In Victoria Square and its surroundings, the three types of violence come into play and their interaction results in a very particular outcome. They can help us explain why even if sexual exploitation of young refugees and migrants is a well-known secret, there is no general public nor governmental response to it. Even if young boys are seen to engage in transactional sex with old men, it is not perceived as violence. Structural and cultural violences have not only fed, but also made invisible direct acts of violence in the eyes of the public.
 
Here is where Riches’ triangle of violence enters the scene.

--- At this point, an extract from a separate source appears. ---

SrPo (space group Fm-3m) / the relaxation of a second structure type (r2SCAN) / calculated Eg^KS(zinc-blende phase) − Eg^KS(initial phase) 0.53 eV / volume difference of the zinc-blende polymorph relative to the original structure 37.0 %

Perception is essential to the understanding of violence because it is what constitutes a violent act as legitimate or illegitimate, or as our case proves, going even further, as violent or non-violent. In this particular case, the witnesses are not able to see the act as violent because, in their biased perception, being subject to sexual exploitation is part of victims’ identity, having sex with old men is something they are used to. As it is natural for them, they are not actual victims (See outrageous interview to UNCHR consultant regarding the myths about Afghan boys).
 
Finally, it is also interesting to apply Riches triangle to this particular case because it allows us to see beyond the perpetrator as the individual who engages in transactional sex, and point at the Greek state as the actor enabling the conditions for this violence to take place. Going even further, we can also claim responsibility to the European Union for the imposition of austerity policies that weakened welfare provisions of Greece, as well as the all-encompassing securitization of migration flows and borders that resulted in the protracted “refugee” crisis in countries of arrival.
 
In short, the fact that sexual exploitation of refugee and migrant children has been integrated in daily life routine in a European capital raises important moral and political concerns. Looking at it throughout the lens of conflict analysis helps us to identify issues of perception and responsibility. What remains now is only the hope that understanding brings consciousness, and consciousness, social change.